We are also required to prepare a report to management. The purpose of that report is to summarise the key issues arising from our audit, including following up on the main audit risks that were identified at the planning stage, and to report any weaknesses in the accounting systems and internal controls that came to our attention during the audit. I am pleased to report that, during our audit work this year, we did not find any weaknesses in the accounting or internal controls.
Finally, I record my thanks to the staff at Audit Scotland and the support staff at the SCPA for their assistance during our audit process this year.
Thank you.
In your report to those who are charged with governance, as required by the international standards on auditing, and in your report to the audit committee of Audit Scotland, did you raise any matters that the commission should be aware of?
10:30
No. There were no significant issues that we had to raise. We followed through our audit process, looking at the audit risk and examining all the areas of significance, and no issues or problems needed to be brought to the commission’s attention.
Thank you.
Good morning. At paragraph 4.2 of your report, you refer to your
“effective working relationship with the Internal Auditors”
of Audit Scotland. Will you confirm whether you relied on the work of internal audit in order to avoid duplication of effort and to maximise efficiency for both internal and external auditors and, if so, the extent of that reliance?

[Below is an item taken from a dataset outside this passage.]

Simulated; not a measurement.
{"formula": "Ag2NiRhF8", "space_group": "P2/m", "property": "relaxed structure and formation energy", "method": {"name": "r²SCAN", "program": "dft", "known_error": "On oxides and halides in our tests, it missed measured formation enthalpies by 0.07 eV per atom and volumes by 1% on average. Its competing phases and elements may have used any of our builds. Put on one zero, their energies agreed within 0.13 meV per atom in nine of ten, but about one magnetic run in fifty ended in another state."}, "notes": ["A learned potential took the relaxation's first steps, and DFT finished it. No distortion of lower symmetry was looked for, except any that an order of spins or orbitals brings, so the crystal may be unstable against one.", "The hull is built from a list of measured and predicted phases of these elements, in the same method. Most of those were relaxed by a learned potential and then loosely by DFT, which in a few left the potential's cell as it was.", "In our tests the cohesive energies of 22 transition metals missed by 0.4 eV per atom on average, and a compound carries its elements' errors in proportion.", "The states at the Fermi level are averaged over about 0.1 eV.", "A label such as F1 counts that element's sites, in the structure's order.", "Our list of phases has no other structure of this formula, so none was compared.", "Without a U, r²SCAN can turn an insulating oxide or halide with moments into a metal.", "r²SCAN can give a metal moments that are too large, or that the real one lacks, and can choose the wrong order."], "caution": "Some of these results are doubtful; see the notes after them.", "values": {"formation_energy_eV_per_atom": -1.687, "energy_above_hull_meV_per_atom": 34, "cohesive_energy_eV_per_atom": 3.59, "band_gap_eV": 0.0, "states_at_fermi_level_per_eV_per_atom": 0.19, "unenhanced_sommerfeld_coefficient_mJ_per_K2_per_mol_of_atoms": 0.44, "density_g_per_cm3": 5.31, "volume_Å3_per_atom": 13.79, "magnetic_order": "ferromagnetic", "kind_of_order_is_decided_in_this_method": false, "net_moment_μB_per_formula_unit": 1.0, "dimensions_of_bonding": 3, "is_polar": false, "nearest_neighbours_Å": {"Ni–F": 1.89, "Rh–F": 1.97, "Ag–F": 2.25}, "neighbours": {"Ag": "6 F (2 at 2.25, 2 at 2.29 and 2 at 2.48 Å) and 1 Ag at 3.01 Å [AgF₆ octahedron, uneven bonds, angles 88 to 96°]", "Ni": "6 F (2 at 1.89 and 4 at 2.04 Å) [NiF₆ octahedron, angles 76 to 104°]", "Rh": "6 F (2 at 1.97 and 4 at 1.98 Å) [RhF₆ octahedron, angles 79 to 101°]", "F1": "1 Ni at 1.89 Å and 2 Ag at 2.25 Å", "F2": "1 Rh at 1.97 Å and 2 Ag at 2.29 Å", "F3": "1 Rh at 1.98 Å, 1 Ni at 2.04 Å (Rh–F–Ni 103°) and 1 Ag at 2.48 Å"}, "shortest_distances_of_other_pairs_Å": {"Ni–Rh": 3.14, "Ag–Ni": 3.85, "Ag–Rh": 3.91}, "lowest_mixture_of_other_formulas": [{"formula": "Ag2RhF6", "space_group": "P4_2/mnm", "share_of_atoms": 0.75, "formation_energy_eV_per_atom": -1.543, "structure_is_from": "OQMD"}, {"formula": "NiF2", "space_group": "P4_2/mnm", "share_of_atoms": 0.25, "formation_energy_eV_per_atom": -2.256, "structure_is_from": "the Materials Project"}], "energy_above_that_mixture_meV_per_atom": 34}, "structure": {"cell": {"a": 5.035, "b": 6.281, "c": 5.238, "beta": 92.74}, "sites": [["Ag", "2i", 0, 0.2392, 0], ["Ni", "1g", 0.5, 0, 0.5], ["Rh", "1h", 0.5, 0.5, 0.5], ["F", "2m", 0.2617, 0, 0.2097], ["F", "2n", 0.25, 0.5, 0.2001], ["F", "4o", 0.306, 0.2557, 0.643]], "relaxed_in": "r²SCAN", "before_relaxation": {"source": "a calculated one from the Alexandria database", "space_group": "P2/m", "cell": {"a": 5.091, "b": 6.483, "c": 5.352, "beta": 93.5}, "sites": [["Ag", "2i", 0, 0.2435, 0], ["Ni", "1g", 0.5, 0, 0.5], ["Rh", "1h", 0.5, 0.5, 0.5], ["F", "2m", 0.2471, 0, 0.2112], ["F", "2n", 0.2423, 0.5, 0.2068], ["F", "4o", 0.312, 0.2603, 0.647]]}}, "notes_on_the_results": {"notes": ["Through its 6 F, Ag shares edges with 2 Ag, and corners with 4 Ni and 4 Rh. Through its 6 F, Ni shares edges with 2 Rh, and corners with 8 Ag. Through its 6 F, Rh shares edges with 2 Ni, and corners with 8 Ag.", "The formation energy is relative to fcc Ag, ferromagnetic fcc Ni, fcc Rh and F₂ molecules.", "The magnetic order is undecided, since the lowest states are too close to rank with confidence.", "Its Fermi level lies about 0.2 eV below a gap of about 1.6 eV, with 1 hole between them for every 12 atoms."]}, "run_times": {"relaxation_and_ground_state": ["The learned potential PET-OMat, first guess at the structure, which DFT may not use (12 atoms): 10 s on 4 vCPUs (AMD EPYC).", "r²SCAN single point, 2 runs (12 atoms): 24 s (60 k-points, spin-polarised) and 28 s (160 k-points, light settings) on 4 vCPUs (Intel Xeon).", "r²SCAN single point, 14 runs (spin-polarised, light settings): from 5 s (12 atoms, 180 k-points) to 21 s (24 atoms, 90 k-points) on 16 vCPUs, summing to 3.2 min.", "r²SCAN relaxation, 4 runs (spin-polarised): from 39 s (12 atoms, 560 k-points, 2 steps) to 87 s (24 atoms, 280 k-points, 5 steps) on 16 vCPUs (Intel Xeon), summing to 4.2 min.", "r²SCAN single point with band energies, 3 runs (12 atoms, 560 k-points, spin-polarised): from 14 s (bands at 20 k-points) to 21 s (bands at 56 k-points) on 16 vCPUs (AMD EPYC), summing to 55 s.", "Together these used 2.3 vCPU-hours."]}}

Our audit approach did not place great reliance on the work of the internal auditors. The areas that they cover in their internal audit are not always relevant to the audit of the financial statement. We examine their work, but we do not place great reliance on it. It is useful to know that they have looked at particular areas, and that gives us assurances.

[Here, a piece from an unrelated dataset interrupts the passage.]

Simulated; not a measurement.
{"formula": "EuCo3O6", "space_group": "C2/m", "property": "relaxed structure and formation energy", "method": {"name": "r²SCAN+U (U = 2.3 eV on Co)", "program": "dft", "known_error": "On oxides and halides with a U in our tests, it missed measured formation enthalpies by 0.03 eV per atom and volumes by 1% on average. Its competing phases and elements may have used any of our builds. Put on one zero, their energies agreed within 0.13 meV per atom in nine of ten, but about one magnetic run in fifty ended in another state."}, "notes": ["A learned potential took the relaxation's first steps, and DFT finished it. No distortion of lower symmetry was looked for, except any that an order of spins or orbitals brings, so the crystal may be unstable against one.", "The hull is built from a list of measured and predicted phases of these elements, in the same method. Most of those were relaxed by a learned potential and then loosely by DFT, which in a few left the potential's cell as it was.", "The energies of the metals with a U, and of O₂, F₂ and Cl₂, each have a shift that is fitted to measured formation enthalpies.", "A label such as Co1 counts that element's sites, in the structure's order.", "The formation energy is relative to distorted bcc Eu (antiferromagnetic in r²SCAN), Co's fitted energy and O₂'s fitted energy.", "Our list of phases has no other structure of this formula, so none was compared.", "r²SCAN can make the volume of a compound of divalent Eu 5% too small. It also binds trivalent Eu too weakly, by about 0.6 eV for each Eu atom beyond its usual error, in our test against measurement.", "r²SCAN+U can choose the wrong magnetic order, or give one to a crystal that really has none."], "caution": "Some of these results are doubtful; see the notes after them.", "structure": {"cell": {"a": 4.886, "b": 8.444, "c": 5.65, "beta": 107.26}, "sites": [["Eu", "2a", 0, 0, 0], ["Co", "2d", 0, 0.5, 0.5], ["Co", "4h", 0, 0.1675, 0.5], ["O", "4i", 0.229, 0, 0.6849], ["O", "8j", 0.2324, 0.3345, 0.6864]], "relaxed_in": "r²SCAN+U (U = 2.3 eV on Co)", "before_relaxation": {"source": "a guess, made by putting other elements into another crystal's structure, and relaxing or resizing it with learned potentials", "space_group": "C2/m", "cell": {"a": 4.866, "b": 8.423, "c": 5.707, "beta": 106.51}, "sites": [["Eu", "2a", 0, 0, 0], ["Co", "2d", 0, 0.5, 0.5], ["Co", "4h", 0, 0.1679, 0.5], ["O", "4i", 0.2251, 0, 0.6808], ["O", "8j", 0.2282, 0.3341, 0.682]]}}, "values": {"formation_energy_eV_per_atom": -1.719, "energy_above_hull_meV_per_atom": 23, "band_gap_eV": 0.0, "states_at_fermi_level_per_eV_per_atom": 0.22, "unenhanced_sommerfeld_coefficient_mJ_per_K2_per_mol_of_atoms": 0.52, "density_g_per_cm3": 6.34, "volume_Å3_per_atom": 11.13, "magnetic_order": "ferromagnetic", "kind_of_order_is_decided_in_this_method": false, "net_moment_μB_per_formula_unit": 6.0, "dimensions_of_bonding": 3, "is_polar": false, "nearest_neighbours_Å": {"Co–O": 1.91, "Eu–O": 2.33}, "neighbours": {"Eu": "6 O (4 at 2.33 and 2 at 2.37 Å)", "Co1": "6 O at 1.91 Å [CoO₆ octahedron, angles 85 to 95°]", "Co2": "6 O (4 at 1.91 and 2 at 1.92 Å) [CoO₆ octahedron, angles 84 to 95°]", "O1": "3 Co at 1.91 Å and 1 Eu at 2.37 Å", "O2": "3 Co (2 at 1.91 and 1 at 1.92 Å) and 1 Eu at 2.33 Å"}, "shortest_distances_of_other_pairs_Å": {"Co–Co": 2.81, "Eu–Co": 3.14}, "lowest_mixture_of_other_formulas": [{"formula": "Co3O4", "space_group": "Fd-3m", "share_of_atoms": 0.7, "formation_energy_eV_per_atom": -1.309, "structure_is_from": "the Materials Project"}, {"formula": "EuO2", "space_group": "C2/m", "share_of_atoms": 0.3, "formation_energy_eV_per_atom": -2.752, "structure_is_by_analogy": true}], "energy_above_that_mixture_meV_per_atom": 23}, "notes_on_the_results": {"notes": ["The states at the Fermi level are averaged over about 0.1 eV. Its bands overlap so little that this average may be what gives it most of them, so they and the Sommerfeld coefficient are only rough.", "Through its 6 O, Eu shares edges with 6 Co, and corners with 6 Co. Through its 6 O, each Co shares edges with 2 Eu and 6 Co, and corners with 2 Eu.", "The relaxed crystal is itself among the listed phases, one built by analogy with a form of NaCo₃O₆.", "Its Eu has a moment of about 6 μB, which marks it as trivalent, or nearly so. The real trivalent ion has no moment in its ground state, since its orbital moment, which is left out here, cancels its spin. r²SCAN+U also puts its one empty majority-spin 4f level at or just above the Fermi level, which closes any real gap or makes it far too narrow.", "The magnetic order is undecided, since the states that were compared may fill their orbitals differently.", "Occupations of the d shells' natural orbitals, out of 1 for each spin, with U = 2.3 eV on Co: Co1, 0.99 × 3, 0.35, 0.32 in both spins; Co2, 0.99 × 3, 0.34, 0.33 in both spins.", "Any gap is under 0.05 eV, as the valence and conduction bands touch or nearly do. They are at most 0.04 eV apart. r²SCAN puts europium's filled 4f states too high, which often closes a gap, and then makes its magnetic order unreliable. In that functional the crystal's electrons nearly fill whole bands, so the real one may well be a semiconductor."]}, "run_times": {"relaxation_and_ground_state": ["The learned potential PET-OMat, first guess at the structure, which DFT may not use (10 atoms): 12 s on 4 vCPUs (Intel Xeon).", "r²SCAN+U single point, 24 runs (10 atoms, spin-polarised): from 21 s to 3.4 min (both of those: 180 k-points, light settings) on 4 vCPUs (Intel Xeon), summing to 29 min.", "r²SCAN+U single point, 18 runs (spin-polarised): from 14 s (20 atoms, 90 k-points, light settings) to 3.2 min (20 atoms, 400 k-points) on 16 vCPUs, summing to 11 min.", "r²SCAN+U search for the lowest filling of the orbitals, 2 runs (10 atoms, 3×3×3 k-mesh, spin-polarised, light settings): 4.5 to 10 min each on 4 vCPUs (Intel Xeon).", "r²SCAN+U relaxation, 10 runs (spin-polarised): from 26 s (20 atoms, 90 k-points, 2 steps) to 8.5 min (40 atoms, 90 k-points, 12 steps) on 16 vCPUs, summing to 34 min.", "r²SCAN+U single point with band energies, 5 runs (10 atoms, 800 k-points, spin-polarised): from 13 s (bands at 32 k-points) to 50 s (bands at 605 k-points) on 16 vCPUs, summing to 2.0 min.", "Together these used 16 vCPU-hours."]}}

Saying that we do not place great reliance on internal audit should be taken to imply that we do not want to restrict our tests. We carry out detailed testing to be certain that there are no issues or problems. That might create some additional audit work for us, but it does not create any additional audit fees for Audit Scotland.

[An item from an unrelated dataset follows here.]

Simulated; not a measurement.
{"fragment": "cyclo[CCCH(O)CHCHCH]", "formula": "C6H4O", "face": "Rh(211)", "about": "Part of a network of reactions for the thermal atomic layer deposition of Rh on itself. The slab was cut from the crystal at rev-vdW-DF2's lattice (a = 3.811 Å), and is 8.4 Å thick, with its lowest 50% of atoms held. It has (111) terraces three atoms wide, between (100) steps. In rev-vdW-DF2's tests of this slab with Cl, CO and an adatom, a finer k-mesh than the energies' moved an energy of adsorption by up to 0.02 eV (1.3%), a wider cell (where the site was the same) by 0.006 eV (0.4%), and more held layers by 0.03 eV (1.7%), where the percentages are of those energies' mean size. The clean slab has no moment in rev-vdW-DF2, but r²SCAN+rVV10 has a magnetic state that is 2 meV an atom lower, which isn't used.", "method": "Plane-wave PAW DFT. rev-vdW-DF2 made the structures and vibrations, from starts that learned potentials proposed, and r²SCAN+rVV10, optB88-vdW and RPBE are single points on those structures. optB88-vdW is close kin to rev-vdW-DF2, so their agreement shows little, and RPBE has no dispersion, so it binds large fragments too weakly. A star marks what is adsorbed. Each fragment is alone in its cell on a clean face, where a film that grows is crowded and rough. Energies are electronic, with no zero-point energy unless they say so. The slab is Rh72, with its lowest 36 atoms held, in a cell of 1.07 nm² by 25 Å, with a dipole correction. Its k-mesh is 2×2 shifted for structures and 3×3 for energies, which are extrapolated from a Gaussian smearing of 0.2 eV. Each energy had a search for lower electronic states. rev-vdW-DF2's also tested for a magnet, and the other methods have spin only where it found one. Free molecules and solids were relaxed in rev-vdW-DF2 too, in cells and meshes of their own, and each method has one cutoff for them and the slab. Atoms count as bonded within 1.22 times the sum of their covalent radii plus 0.1 Å, and hollows of different stacking aren't told apart.", "search": "The learned potential PET-MAD relaxed 112 starts, which were made by docking it at random sites. It then tried 96 changes to the lowest. Another learned potential relaxed 144 more starts. DFT relaxed 3 of the proposed structures.", "known_errors": ["Against 9 binding energies of H, O and small molecules on Ru, Rh and Ir, derived from measurements, the mean absolute error was 0.33 eV (29% of the mean size) in rev-vdW-DF2, 0.49 (43%) in r²SCAN+rVV10, 0.33 (29%) in optB88-vdW and 0.29 (25%) in RPBE. In rev-vdW-DF2, all of them were too strong. RPBE's error is mostly that of NH₃ and two alkanes, which it binds too weakly or not at all. In rev-vdW-DF2, 7 differences between them of over 0.2 eV (0.61 on average) were 25% off, and 100% had the right sign. So rev-vdW-DF2 missed our pass mark (0.2 eV and 25%, with differences under 50% off and 85% right in sign). Trends between faces are barely tested. No measured case had a halogen, a precursor or a large ligand, or was on Mo or a compound.", "A random 75 early fragments were searched again, about three times as hard and from another seed. In rev-vdW-DF2 that found a state over 0.1 eV lower (3% of a mean formation energy) in 6 of them, by at most 0.8 eV. The larger ones among them had had about 50 to 65 starts on PET-MAD, where later ones have 112."], "first_starts_that_became_something_else_on_PET-MAD": {"cyclo[C(O)CCCHCHCH]* + H*": 26, "[C]1[C][CH]2[O][CH]2[CH][CH]1*": 4, "CHCHCHCCCHO*": 3, "cyclo[CCCH(O)CCHCH]* + H*": 3, "others": 9}, "formation_energy_eV": {"reaction": "H2O(g) + 6 CH4(g) → cyclo[CCCH(O)CHCHCH]* + 11 H2(g)", "rev-vdW-DF2": 6.07, "r²SCAN+rVV10": 6.64, "optB88-vdW": 6.2, "RPBE": 8.9, "range": "2.83 eV, 41% of their mean size (0.57 eV without RPBE)", "signs": "agree"}, "in_rev-vdW-DF2": {"bonded": "O to 2 Rh; C to 2 Rh (×2); C to 1 Rh (×3)", "bonds_to_the_slab_Å": {"O1–Rh(s)": [2.06, 2.18], "C4–Rh(s)": [2.04, 2.11], "C5–Rh(s)": [2.0, 2.18], "C6–Rh(s)": [2.29], "C8–Rh(s)": [2.29], "C10–Rh(s)": [2.12]}, "own_bonds_Å": {"O1–C2": 1.44, "C2–C4": 1.5, "C4–C5": 1.42, "C5–C6": 1.48, "C6–C8": 1.45, "C2–C10": 1.53, "C8–C10": 1.44}, "bader_charge_e": -0.89, "bader_charges_e": {"O1": -0.91, "C2": 0.49, "C4": -0.2, "C5": -0.2, "C6": -0.08, "C8": -0.1, "C10": -0.1}, "work_function_eV": {"clean": 5.15, "with_it": 4.54}, "d_band_centre_of_the_bonded_atoms_when_clean_eV": -1.75, "largest_move_of_a_slab_atom_Å": 0.2, "wavenumbers_cm-1": "125 209 231 281 320 342 377 427 476 500 524 589 666 714 804 813 874 903 932 945 961 1055 1114 1205 1222 1267 1274 1329 1367 2848 3020 3022 3058", "poses_and_their_eV_above_it_on_the_structures_mesh": [["O to 2 Rh; C to 2 Rh (×2); C to 1 Rh (×3)", 0.0], ["O to 2 Rh; C to 2 Rh; C to 3 Rh; C to 1 Rh (×3)", 0.22], ["O to 1 Rh; C to 2 Rh (×2); C to 1 Rh (×3)", 0.46]], "structure_Å": "O1 0.00 0.00 0.83; C2 -0.76 1.05 1.46; H3 -0.18 1.33 2.37; C4 -0.88 2.24 0.55; C5 -2.04 3.06 0.51; C6 -3.28 2.74 1.26; H7 -3.82 3.58 1.73; C8 -3.27 1.45 1.92; H9 -4.06 1.23 2.64; C10 -2.15 0.55 1.85; H11 -2.14 -0.28 2.56; Rh(s) 0.39 0.28 -1.30; Rh(s) -1.11 -1.54 0.01; Rh(s) -1.75 1.96 -1.35; Rh(s) 0.69 2.85 -0.60; Rh(s) -1.46 4.59 -0.64; Rh(s) -5.09 2.04 0.06; Rh(s) -3.20 0.11 0.07"}, "run_times": ["a search for a fragment's poses with the learned potential PET-MAD (83 atoms): 1,034 s on 16 vCPUs (Intel Xeon).", "relaxations with a learned potential, and not DFT (83 atoms): 21 s on one shared H100.", "rev-vdW-DF2 relaxation of a slab, 4 runs (72 to 83 atoms): 34 to 202 s each on 16 vCPUs (AMD EPYC, Intel Xeon).", "rev-vdW-DF2 single point on a slab, with a search for lower electronic states, 3 runs (72 to 83 atoms): 25 to 982 s each on 16 vCPUs (AMD EPYC, Intel Xeon).", "r²SCAN+rVV10 single point on a slab, with a search for lower electronic states, 2 runs (72 to 83 atoms): 122 to 171 s each on 16 vCPUs (AMD EPYC).", "optB88-vdW single point on a slab, with a search for lower electronic states, 2 runs (72 to 83 atoms): 38 to 72 s each on 16 vCPUs (AMD EPYC).", "RPBE single point on a slab, with a search for lower electronic states, 2 runs (72 to 83 atoms): 29 to 41 s each on 16 vCPUs (AMD EPYC).", "rev-vdW-DF2 force constants of an adsorbate by finite differences in the DFT code, 2 runs (83 atoms): 784 to 2,792 s each on 16 vCPUs (Intel Xeon)."]}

Thank you. You were present earlier when members asked for information in connection with the pension payment to a member of staff, and the Audit Scotland witnesses indicated that your firm had audited that. Are you satisfied with the business case that supported that decision?
Yes. We examined the paperwork that had been prepared. We do not have an opinion on the business case, but we examine all the information in the reports to ensure that it is appropriate. We looked at each of the cases under the voluntary early release scheme and we are satisfied that all the calculations have been properly prepared and that the information is properly disclosed in the accounts. We have carried out our detailed work on that area and there were no issues or concerns.
Thank you. Is there any other matter that you want to bring to the commission’s attention?
No. It was a satisfactory audit process this year. Our management letter confirms that there were no issues or problems. There is nothing to add at this point.
As members have no further questions, I thank the witnesses for their attendance.
Before we conclude the public part of the meeting, I note that we are about to lose Catherine Fergusson, who is going off to greater things. I put on the record our thanks to her for her help and support over the past few years.
10:33 Meeting continued in private until 10:52.